Brooks was replaced by then-Saints back-up QB and former University of Louisiana-Lafayette Ragin’ Cajuns star (and Breaux Bridge, Louisiana native) Jake Delhomme, who promptly helped the Saints convert a Jamal Lewis fumble by Baltimore, into a McAllister touchdown.
Delhomme then led a 10-play drive for the Saints offense that produced a John Carney field goal for a 30-17 lead with 6:28 left. As it turned out, Delhomme would reveal to reporters afterwards that Brooks — who completed nine of 25 passes for 123 yards and a touchdown — had actually warned Delhomme earlier that he might be needed.
“In the second quarter, he said to stay loose,” Delhomme said. “When he came out for halftime, he said stay loose. So I knew I’d be going in.” Delhomme then ended up completing his next seven of eight passes for 103 yards.
The Saints blocked two punts, recovered three fumbles and twice intercepted passes by Ravens QB Jeff Blake, who also lost a key fumble that aided the Black and Gold’s final path to victory.
Blake, who had actually been the Saints’ starting QB back during the 2000 Season before he got hurt and was replaced by Brooks that year (and was a back-up to Brooks the year before in the 2001 Season), completed 18 of 39 passes for 316 yards for Baltimore.

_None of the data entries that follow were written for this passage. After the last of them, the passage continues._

Relaxed structures: Fm-3m Ag(111) on C2/c CaAl4O7(11-1)

9 cells of Ag(111) on 1 of CaAl4O7(11-1), with [2-31] along [1-10]; the film is strained by +2.3% and −3.2% in the plane and +0.5% along its normal. The learned potential PET-MAD placed the film on the substrate, for up to three pairs of terminations. DFT then relaxed up to 6 Å on each side of the interface, with the rest of the substrate held and the rest of the film rigid, and the same atoms of each slab alone.

The slab of C2/c CaAl4O7(11-1) alone (32 Al, 8 Ca and 56 O atoms), relaxed in r2SCAN+rVV10:
96
Lattice="7.7944 0 0 -1.4728 8.2568 0 0 0 30.72" pbc="T T F"
O -0.785 6.579 6.539
Ca 6.793 4.401 7.05
Ca 0.949 7.727 7.149
O 1.423 4.247 7.188
O 5.956 0.109 7.303
O 4.483 2.694 7.427
Al 5.707 7.156 7.602
Al 2.758 3.06 7.663
O 1.884 1.559 7.776
O 5.058 5.545 7.959
Al 5.45 1.45 8.281
Al 1.427 4.997 8.795
O 7.008 2.256 8.939
O 1.77 6.695 8.948
O -1.093 7.832 8.948
Al 0.734 1.274 9.074
O 2.811 3.996 9.24
Al 4.334 4.877 9.346
O 4.642 0.852 9.72
O -0.057 4.803 9.664
Al 2.773 7.487 10.155
Al 6.846 3.452 10.31
O 5.152 3.726 10.335
O 4.04 6.265 10.443
O 1.455 1.611 10.641
Ca -0.333 6.915 10.91
Ca 3.673 2.213 11.355
O 1.837 7.599 11.642
O -0.519 2.957 11.967
Al 4.377 5.556 12.021
Al 0.701 1.672 12.226
O 6.117 5.414 12.185
O 3.334 4.252 12.445
O 0.119 0.062 12.495
Al 6.933 4.234 13.194
O 4.054 6.855 13.23
Al 2.537 7.807 13.242
O 4.503 1.224 13.466
O 1.721 2.277 13.508
Al 2.214 3.951 13.732
O 0.697 4.902 13.743
Al 5.613 7.524 13.78
O 6.105 3.439 14.479
O 1.417 7.506 14.528
Al 5.523 1.829 14.747
O 6.429 6.344 14.788
O 6.743 0.544 15.007
Al 0.374 6.202 14.953
O 2.892 4.173 15.325
Ca 2.464 1.313 15.523
Ca 5.044 4.79 16.053
O 4.615 1.931 16.251
O 0.765 5.559 16.569
Al 5.661 8.159 16.623
Al 1.984 4.274 16.829
O -0.393 8.016 16.788
O 4.618 6.854 17.048
O 1.403 2.665 17.097
O 6.811 1.201 17.833
Al 5.294 2.153 17.845
Al 0.422 6.837 17.797
O 5.787 3.827 18.069
O 3.005 4.879 18.11
Al 3.498 6.554 18.334
O 1.981 7.505 18.346
Al 0.575 1.87 18.382
O -0.432 6.035 19.067
O 4.222 1.823 19.163
O 1.401 0.673 19.369
Al 6.811 4.418 19.359
Al 3.138 0.553 19.613
O 0.285 3.174 19.592
O 4.167 6.73 19.917
Ca 3.761 3.93 20.096
Ca 6.294 7.43 20.549
O 5.922 4.434 20.887
Al 0.734 2.617 21.226
O 2.457 2.322 21.293
O 2.082 8.16 21.258
Al 3.287 6.813 21.44
O 7.447 1.316 21.62
O 2.781 5.207 21.773
O 0.44 3.882 22.411
Al 6.711 4.807 22.423
O -0.639 6.494 22.395
Al 3.102 1.237 22.487
Al 6.14 0.855 22.551
O 4.441 7.464 22.55
O 4.775 1.798 23.032
Al 1.897 4.605 23.181
Al 0.452 7.094 23.561
O 2.141 0.496 23.671
Al 4.504 3.37 23.799
O 5.824 4.355 23.829
O 2.854 3.381 23.959
O 1.431 5.904 24.204

The strained slab of Fm-3m Ag(111) alone (45 Ag atoms), relaxed in r2SCAN+rVV10:
45
Lattice="7.7944 0 0 -1.4728 8.2568 0 0 0 23.04" pbc="T T F"
Ag 3.639 0.21 6.797
Ag 0.878 1.127 6.797
Ag 5.91 2.045 6.797
Ag 3.148 2.962 6.797
Ag 0.387 3.879 6.797
Ag 5.419 4.797 6.797
Ag 2.658 5.714 6.797
Ag -0.104 6.632 6.797
Ag 4.928 7.549 6.797
Ag 5.262 0.507 9.168
Ag 2.501 1.425 9.168
Ag -0.261 2.342 9.168
Ag 4.771 3.26 9.168
Ag 2.01 4.177 9.168
Ag -0.752 5.095 9.168
Ag 4.28 6.012 9.168
Ag 1.519 6.929 9.168
Ag -1.243 7.847 9.168
Ag 6.879 0.809 11.518
Ag 4.117 1.726 11.518
Ag 1.356 2.644 11.518
Ag 6.388 3.561 11.518
Ag 3.626 4.479 11.518
Ag 0.865 5.396 11.518
Ag 5.897 6.314 11.518
Ag 3.135 7.231 11.518
Ag 0.374 8.148 11.518
Ag 3.466 0.191 13.87
Ag 0.705 1.109 13.87
Ag 5.737 2.026 13.87
Ag 2.975 2.943 13.87
Ag 0.214 3.861 13.87
Ag 5.246 4.778 13.87
Ag 2.485 5.696 13.87
Ag -0.277 6.613 13.87
Ag 4.755 7.53 13.87
Ag 5.087 0.491 16.243
Ag 2.325 1.408 16.243
Ag 7.357 2.325 16.243
Ag 4.596 3.243 16.243
Ag 1.834 4.16 16.243
Ag 6.866 5.078 16.243
Ag 4.105 5.995 16.243
Ag 1.343 6.913 16.243
Ag 6.375 7.83 16.243

The interface (45 Ag, 32 Al, 8 Ca and 56 O atoms), relaxed in r2SCAN+rVV10:
141
Lattice="7.7944 0 0 -1.4728 8.2568 0 0 0 43.2" pbc="T T F"
O 1.277 4.277 7.179
Ca 6.78 3.909 7.373
O 5.773 0.108 7.48
O 4.442 2.795 7.612
Al 2.629 3.073 7.696
O 1.761 1.622 7.825
O 5.203 5.51 7.98
Al 5.303 7.218 8.186
Al 5.264 1.45 8.449
Al 1.33 5.114 8.751
O 6.93 2.191 9.015
Al 0.748 1.224 9.131
O 2.729 4.112 9.192
O 1.563 6.747 9.16
O -1.252 7.814 9.178
Al 4.316 4.798 9.333
O -0.164 4.726 9.591
O 4.625 0.835 9.93
Al 2.687 7.456 10.238
Al 6.808 3.41 10.375
O 5.104 3.694 10.391
O 4.064 6.261 10.408
O 1.458 1.602 10.703
Ca -0.274 6.87 10.976
Ca 3.638 2.191 11.479
O 1.815 7.55 11.751
O -0.499 2.969 12.009
Al 4.383 5.557 12.066
O 6.117 5.414 12.24
Al 0.701 1.672 12.281
O 0.119 0.062 12.549
O 3.334 4.252 12.5
Al 6.933 4.234 13.248
O 4.054 6.855 13.285
Al 2.537 7.807 13.297
O 4.503 1.224 13.521
O 1.721 2.277 13.562
Al 2.214 3.951 13.786
O 0.697 4.902 13.798
Al 5.613 7.524 13.834
O 6.105 3.439 14.533
O 1.417 7.506 14.583
Al 5.523 1.829 14.802
O 6.429 6.344 14.843
Al 0.374 6.202 15.007
O 6.743 0.544 15.062
O 2.892 4.173 15.379
Ca 2.464 1.313 15.577
Ca 5.044 4.79 16.108
O 4.615 1.931 16.306
O 0.765 5.559 16.623
Al 5.661 8.159 16.678
O -0.393 8.016 16.842
Al 1.984 4.274 16.883
O 4.618 6.854 17.102
O 1.403 2.665 17.152
O 6.811 1.201 17.887
Al 5.294 2.153 17.899
Al 0.422 6.837 17.851
O 5.787 3.827 18.123
O 3.005 4.879 18.165
Al 0.575 1.87 18.437
Al 3.498 6.554 18.388
O 1.981 7.505 18.4
O -0.406 6.041 19.136
O 4.173 1.852 19.185
Al 6.81 4.441 19.422
O 1.373 0.703 19.48
Al 3.121 0.552 19.608
O 0.23 3.136 19.686
O 4.264 6.771 19.912
Ca 3.816 3.915 20.158
Ca 6.335 7.411 20.814
O 5.977 4.512 20.979
O 2.078 8.109 21.196
Al 0.72 2.567 21.287
O 2.453 2.319 21.424
Al 3.35 6.864 21.397
O 2.759 5.264 21.64
O -0.222 1.331 22.083
Al 3.248 1.114 22.411
O 4.489 7.424 22.534
O 0.503 3.881 22.556
Al 6.686 4.769 22.573
O -0.596 6.432 22.733
O 4.767 1.683 23.107
Al 2.04 4.72 23.095
Al 6.287 0.716 23.162
O 2.259 0.478 23.69
O 5.782 4.169 23.91
O 2.84 3.437 23.997
Al 0.393 7.076 23.995
Ca 0.855 2.154 24.181
Al 4.528 3.061 24.229
O 1.728 6.001 24.227
O 6.885 0.938 24.794
Ag 5.663 2.087 26.524
Ag 5.282 4.837 26.483
Ag 2.458 5.785 26.461
Ag 4.73 7.578 26.459
Ag 3.397 0.278 26.552
Ag 2.979 3.026 26.649
Ag -0.337 6.667 26.593
Ag 0.199 3.927 26.736
Ag 0.713 1.121 26.845
Ag 4.056 6.053 28.825
Ag 5.07 0.535 28.905
Ag 4.605 3.31 28.945
Ag 1.318 6.98 28.926
Ag 2.339 1.479 29.019
Ag 7.316 2.381 29.003
Ag 1.828 4.247 28.971
Ag 6.824 5.148 28.983
Ag 6.303 7.855 29.014
Ag 6.682 0.853 31.312
Ag 3.92 1.771 31.312
Ag 1.158 2.688 31.312
Ag 6.191 3.605 31.312
Ag 3.429 4.523 31.312
Ag 0.667 5.44 31.312
Ag 5.7 6.358 31.312
Ag 2.938 7.275 31.312
Ag 0.176 8.193 31.312
Ag 3.269 0.235 33.663
Ag 0.507 1.153 33.663
Ag 5.54 2.07 33.663
Ag 2.778 2.987 33.663
Ag 0.016 3.905 33.663
Ag 5.049 4.822 33.663
Ag 2.287 5.74 33.663
Ag -0.475 6.657 33.663
Ag 4.558 7.575 33.663
Ag 4.889 0.535 36.036
Ag 2.127 1.452 36.036
Ag 7.16 2.37 36.036
Ag 4.398 3.287 36.036
Ag 1.636 4.205 36.036
Ag 6.669 5.122 36.036
Ag 3.907 6.039 36.036
Ag 1.145 6.957 36.036
Ag 6.178 7.874 36.036

The slab of C2/c CaAl4O7(11-1) alone (32 Al, 8 Ca and 56 O atoms), relaxed in r2SCAN+rVV10:
96
Lattice="7.7944 0 0 -1.4728 8.2568 0 0 0 30.72" pbc="T T F"
O 1.277 4.277 6.7
Ca 6.78 3.909 6.894
O 5.773 0.108 7.001
O 4.442 2.795 7.133
Al 2.629 3.073 7.216
O 1.761 1.622 7.346
O 5.203 5.51 7.5
Al 5.303 7.218 7.707
Al 5.264 1.45 7.969
Al 1.33 5.114 8.271
O 6.93 2.191 8.536
Al 0.748 1.224 8.651
O 2.729 4.112 8.712
O 1.563 6.747 8.681
O -1.252 7.814 8.699
Al 4.316 4.798 8.853
O -0.164 4.726 9.112
O 4.625 0.835 9.451
Al 2.687 7.456 9.758
Al 6.808 3.41 9.895
O 5.104 3.694 9.912
O 4.064 6.261 9.929
O 1.458 1.602 10.223
Ca -0.274 6.87 10.496
Ca 3.638 2.191 10.999
O 1.815 7.55 11.272
O -0.499 2.969 11.53
Al 4.383 5.557 11.586
Al 0.701 1.672 11.802
O 6.117 5.414 11.76
O 3.334 4.252 12.02
O 0.119 0.062 12.07
Al 6.933 4.234 12.769
O 4.054 6.855 12.806
Al 2.537 7.807 12.817
O 4.503 1.224 13.041
O 1.721 2.277 13.083
Al 2.214 3.951 13.307
O 0.697 4.902 13.318
Al 5.613 7.524 13.355
O 6.105 3.439 14.054
O 1.417 7.506 14.104
Al 5.523 1.829 14.322
O 6.429 6.344 14.364
Al 0.374 6.202 14.528
O 6.743 0.544 14.582
O 2.892 4.173 14.9
Ca 2.464 1.313 15.098
Ca 5.044 4.79 15.628
O 4.615 1.931 15.827
O 0.765 5.559 16.144
Al 5.661 8.159 16.198
Al 1.984 4.274 16.404
O -0.393 8.016 16.363
O 4.618 6.854 16.623
O 1.403 2.665 16.672
O 6.811 1.201 17.408
Al 5.294 2.153 17.42
Al 0.422 6.837 17.372
O 5.787 3.827 17.644
O 3.005 4.879 17.685
Al 3.498 6.554 17.909
O 1.981 7.505 17.921
Al 0.575 1.87 17.957
O 4.173 1.852 18.706
O -0.406 6.041 18.657
O 1.373 0.666 18.947
Al 6.819 4.445 18.925
Al 3.111 0.549 19.134
O 0.219 3.139 19.194
O 4.22 6.806 19.453
Ca 3.874 3.911 19.73
Ca 6.304 7.492 20.227
O 6.055 4.503 20.503
O 2.397 2.409 20.808
Al 0.697 2.699 20.834
O 1.968 8.101 20.792
Al 3.344 6.902 20.963
O 2.87 5.27 21.272
O -0.122 1.377 21.615
Al 3.192 1.314 21.867
O 4.78 2 22
O -0.507 6.547 22.023
O 4.452 7.617 22.05
Al 6.759 4.883 22.077
O 0.574 3.914 22.194
Al 6.175 0.991 22.449
Al 2.237 4.655 22.76
Al 0.743 7.146 22.991
O 2.305 0.593 23.215
O 5.738 4.496 23.379
Al 4.88 3.04 23.5
O 3.067 3.308 23.582
O 1.727 6 23.725
Ca 0.726 2.185 23.831
O 6.232 1.842 24.011

The interface (45 Ag, 32 Al, 8 Ca and 56 O atoms), relaxed in r2SCAN+rVV10:
141
Lattice="7.7944 0 0 -1.4728 8.2568 0 0 0 43.2" pbc="T T F"
O 6.026 0.185 7.036
O 4.657 2.745 7.277
O 1.674 1.76 7.39
Al 2.997 2.747 7.399
O 5.372 5.603 7.553
Al 5.573 7.266 7.654
Al 5.597 1.502 8.055
O 2.724 4.308 8.185
Al 4.402 4.862 8.733
Al 1.361 5.25 8.668
O 1.58 6.902 8.679
Al 0.794 1.302 8.801
O 7.06 2.226 8.812
O -1.127 7.874 8.813
O 4.705 0.909 9.456
O 0.05 4.788 9.594
Al 2.745 7.548 9.78
O 5.044 3.791 9.945
Al 6.768 3.491 10.002
O 3.957 6.208 9.957
O 1.581 1.663 10.34
Ca -0.261 6.936 10.659
Ca 3.731 2.172 11.141
O 1.866 7.63 11.305
O 7.223 2.93 11.632
Al 4.371 5.55 11.602
Al 0.689 1.679 11.867
O 6.109 5.432 11.852
O 0.119 0.062 12.14
O 3.279 4.287 12.056
Al 6.933 4.234 12.839
O 4.054 6.855 12.876
Al 2.537 7.807 12.887
O 4.503 1.224 13.111
O 1.721 2.277 13.153
Al 2.214 3.951 13.377
O 0.697 4.902 13.388
Al 5.613 7.524 13.425
O 6.105 3.439 14.124
O 1.417 7.506 14.174
Al 5.523 1.829 14.392
O 6.429 6.344 14.434
Al 0.374 6.202 14.598
O 6.743 0.544 14.652
O 2.892 4.173 14.97
Ca 2.464 1.313 15.168
Ca 5.044 4.79 15.698
O 4.615 1.931 15.896
O 0.765 5.559 16.214
Al 5.661 8.159 16.268
O -0.393 8.016 16.433
Al 1.984 4.274 16.474
O 1.403 2.665 16.742
O 4.618 6.854 16.693
Al 0.422 6.837 17.442
O 6.811 1.201 17.478
Al 5.294 2.153 17.49
O 5.787 3.827 17.714
O 3.005 4.879 17.755
Al 0.575 1.87 18.027
Al 3.498 6.554 17.979
O 1.981 7.505 17.991
O -0.406 6.041 18.727
O 4.173 1.852 18.776
O 1.391 0.69 19.036
Al 6.807 4.432 18.995
Al 3.131 0.547 19.201
O 0.233 3.147 19.255
O 4.202 6.756 19.577
Ca 3.831 3.892 19.88
Ca 6.382 7.433 20.326
O 6.039 4.503 20.569
O 2.008 8.101 20.776
O 2.364 2.374 20.902
Al 0.668 2.635 20.904
Al 3.27 6.878 21.064
O 2.83 5.268 21.5
O -0.212 1.283 21.564
Al 3.192 1.226 21.889
O 4.716 2.085 22.026
Al 6.749 4.805 22.144
O 0.481 3.832 22.271
O -0.64 6.495 22.289
O 4.284 7.644 22.276
Al 6.102 1.084 22.448
Al 2.043 4.622 22.923
O 2.467 0.504 23.253
O 5.569 4.521 23.398
Al 4.736 3.012 23.637
Al 0.359 7.163 23.619
O 2.966 3.323 23.72
O 1.553 5.926 23.979
Ca 0.814 1.804 24.101
O 6.121 1.834 24.055
Ca 5.052 6.577 24.108
O -0.912 7.698 24.746
Ag 2.183 5.477 26.523
Ag 5.474 1.771 26.653
Ag 2.696 2.723 26.71
Ag -0.058 3.592 26.782
Ag 4.939 4.513 26.753
Ag -0.6 6.327 26.753
Ag 1.754 8.248 26.782
Ag 0.434 0.828 26.898
Ag 4.402 7.26 26.951
Ag 2.057 1.174 29.146
Ag 7.052 2.069 29.132
Ag 4.32 2.983 29.099
Ag 1.556 3.931 29.093
Ag 6.578 4.835 29.114
Ag 3.774 5.708 29.147
Ag 1.058 6.657 29.057
Ag 4.798 0.261 29.163
Ag 6.099 7.568 29.177
Ag 6.418 0.541 31.479
Ag 3.656 1.458 31.479
Ag 0.894 2.375 31.479
Ag 5.927 3.293 31.479
Ag 3.165 4.21 31.479
Ag 0.403 5.128 31.479
Ag 5.436 6.045 31.479
Ag 2.674 6.963 31.479
Ag -0.088 7.88 31.479
Ag 0.243 0.84 33.83
Ag 5.276 1.757 33.83
Ag 2.514 2.675 33.83
Ag -0.248 3.592 33.83
Ag 4.785 4.51 33.83
Ag 2.023 5.427 33.83
Ag -0.739 6.345 33.83
Ag 4.294 7.262 33.83
Ag 1.532 8.179 33.83
Ag 4.625 0.222 36.203
Ag 1.863 1.14 36.203
Ag 6.896 2.057 36.203
Ag 4.134 2.975 36.203
Ag 1.372 3.892 36.203
Ag 6.405 4.809 36.203
Ag 3.643 5.727 36.203
Ag 0.881 6.644 36.203
Ag 5.914 7.562 36.203

The slab of C2/c CaAl4O7(11-1) alone (32 Al, 8 Ca and 56 O atoms), relaxed in r2SCAN+rVV10:
96
Lattice="7.7944 0 0 -1.4728 8.2568 0 0 0 30.72" pbc="T T F"
O 6.026 0.185 6.537
O 4.657 2.745 6.779
O 1.674 1.76 6.891
Al 2.997 2.747 6.9
O 5.372 5.603 7.054
Al 5.573 7.266 7.155
Al 5.597 1.502 7.556
O 2.724 4.308 7.686
Al 4.402 4.862 8.234
Al 1.361 5.25 8.169
O 1.58 6.902 8.18
Al 0.794 1.302 8.302
O 7.06 2.226 8.313
O -1.127 7.874 8.314
O 4.705 0.909 8.957
O 0.05 4.788 9.095
Al 2.745 7.548 9.281
O 5.044 3.791 9.446
Al 6.768 3.491 9.503
O 3.957 6.208 9.458
O 1.581 1.663 9.841
Ca -0.261 6.936 10.16
Ca 3.731 2.172 10.642
O 1.866 7.63 10.806
O 7.223 2.93 11.133
Al 4.371 5.55 11.103
Al 0.689 1.679 11.368
O 6.109 5.432 11.353
O 0.119 0.062 11.641
O 3.279 4.287 11.556
Al 6.933 4.234 12.34
O 4.054 6.855 12.377
Al 2.537 7.807 12.388
O 4.503 1.224 12.612
O 1.721 2.277 12.654
Al 2.214 3.951 12.878
O 0.697 4.902 12.889
Al 5.613 7.524 12.926
O 6.105 3.439 13.625
O 1.417 7.506 13.675
Al 5.523 1.829 13.893
O 6.429 6.344 13.934
Al 0.374 6.202 14.099
O 6.743 0.544 14.153
O 2.892 4.173 14.471
Ca 2.464 1.313 14.669
Ca 5.044 4.79 15.199
O 4.615 1.931 15.398
O 0.765 5.559 15.715
Al 5.661 8.159 15.769
O -0.393 8.016 15.934
Al 1.984 4.274 15.975
O 1.403 2.665 16.243
O 4.618 6.854 16.194
Al 0.422 6.837 16.943
O 6.811 1.201 16.979
Al 5.294 2.153 16.991
O 5.787 3.827 17.215
O 3.005 4.879 17.256
Al 0.575 1.87 17.528
Al 3.498 6.554 17.48
O 1.981 7.505 17.492
O -0.406 6.041 18.227
O 4.173 1.852 18.277
O 1.391 0.69 18.537
Al 6.807 4.432 18.496
Al 3.131 0.547 18.701
O 0.233 3.147 18.756
O 4.196 6.764 19.081
Ca 3.831 3.889 19.377
Ca 6.374 7.452 19.807
O 6.046 4.494 20.08
O 1.995 8.098 20.281
O 2.356 2.383 20.399
Al 0.664 2.656 20.416
Al 3.262 6.878 20.57
O 2.862 5.259 21.01
O -0.221 1.302 21.068
Al 3.174 1.228 21.381
O 4.699 2.108 21.482
Al 6.772 4.834 21.642
O 0.495 3.856 21.778
O -0.663 6.531 21.762
O 4.261 7.669 21.781
Al 6.085 1.11 21.933
Al 2.051 4.657 22.447
O 2.453 0.556 22.768
O 5.616 4.557 22.936
Al 4.747 3.053 23.051
Al 0.322 7.204 23.115
O 3.023 3.411 23.29
O 1.532 5.988 23.431
O 6.085 1.873 23.535
Ca 5.082 6.633 23.581
Ca 0.717 1.694 23.668
O -0.987 7.783 24.166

“If we don’t make any turnovers, if we don’t give them anything, we win this football game,” Blake said. “Everything they got, we gave them. You give a team like that that type of field position, they’re going to beat you.”
Blake’s assessment was indeed an accurate one, as the Saints improved to (9-4) with the win and essentially needed only one more victory to reach 10 wins and secure a Wild Card spot in the 2002 NFC Playoffs.
However, 3 consecutive losses — including one to the lowly (1-13) Cincinnati Bengals — would end up knocking New Orleans out of playoff contention, as the Saints completely COLLAPSED “down the stretch”.
Certainly it goes without saying that the current 2018 version of the Black and Gold will be hoping for a similar performance in that win over Baltimore 16 years ago, when they line up across from that tough Ravens defense tomorrow.
If the Saints can play in a similar manner that they did in that contest 16 years ago, then perhaps tomorrow’s contest can end up being another memorable win for New Orleans in the City of Baltimore.